Saturday, August 16, 2008

Feast of the Dormition

Happy Feast! Sorry I haven't been posting much lately. Even though it's summer and the rest of Greece is on vacation, this has been a busy time for me. I'm trying to get something done on my dissertation by the beginning of September, in addition to my usual work of translating (I'm working on a book of essays on the topic of "The Church and Eschatology.")

Anyway, yesterday was the Feast of the Dormition -- the Summer Pascha, as they call it here. We had a very nice Liturgy in the morning at our parish of St. George's here in Panorama. At the end of Liturgy, we did the service of the Lamentations to the Theotokos in front of an icon of the Dormition in the center of the church.

In the evening, as is our parish custom, we went to one of our local monasteries here in
Panorama (our favorite one), which is dedicated to the Dormition. I've posted about the monastery many times before -- they have about 50 nuns and their spiritual father is Abbot George of Grigoriou.

They do the Lamentations service as part of the Vespers on 15 August itself and--as with most of the services at this monastery--many, many people come.

As last year, the protosyngellos (chancellor) of Thessaloniki led the service at the monastery. You can see him in the center of the bottom photo (I'm off to the left).

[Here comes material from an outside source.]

At the LDA level, Ca1 Li1 (#221) shows a density of states within about 0.2 eV of the Fermi level of 0.958 states/eV per atom and a mean Fermi velocity of 5.032 10⁵ m/s.

At the HSE level, K2ScSbTe3S (Pm) (+1.2% uniaxial strain along [001]) shows a calculated band gap of 1.92 eV.

Measurements on unstrained O3 Sn1 Sr1 (Pnma) find a volume of 13.07 Å³/atom (diffraction). At the PBEsol+D3 level, O3 Sn1 Sr1 (#63) (+1.6% axial strain in the [100] direction) shows a volume of 13.4 Å³ per atom.

At the GGA-PBEsol level, Cd1 La2 (#63) shows a volume of 30.8 Å³ per atom.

Within RPBE, Co at the Σ11 (113)[11̄0] symmetric tilt grain boundary in fcc Ir (1.17 solute atoms/nm²) (remark: the same calculation in r2SCAN missed its lab check) is found to have a strongest-binding-site segregation energy, relative to the most stable site in bulk Ir (negative if bound) of -0.11 eV.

In the middle photo, you can see the abbess of the monastery, Melania, carrying the icon of the Theotokos.

Pelagia also took some video, which I've put together below (it's 2:49 long). At the beginning, you get a view of the monastery's courtyard and the church, and you can hear the Lamentations being sung through the speakers. (The church is usually so crowded that many people--especially Westerners who are used to the idea of "personal space" and temperatures below 125--go outside.) The rest of the video is from the procession at the end of the service. We walked around the monastery, stopping in four places, including the monastery's cemetery, to pray. The procession ended on the steps up into the church (the last photo), where the protosyngellos, Fr. Ioannis, gave a nice talk about the Panagia as the mother of all Christians, who are the body of the her Son.

Afterwards, the monastery offered everyone a very nice kerasma (treat) -- a dessert that was so good it was hard to believe it didn't have milk! The few who were able to squeeze into the archondariki with Fr. Ioannis and the abbess heard some very nice stories about miracles of St. Demetrios.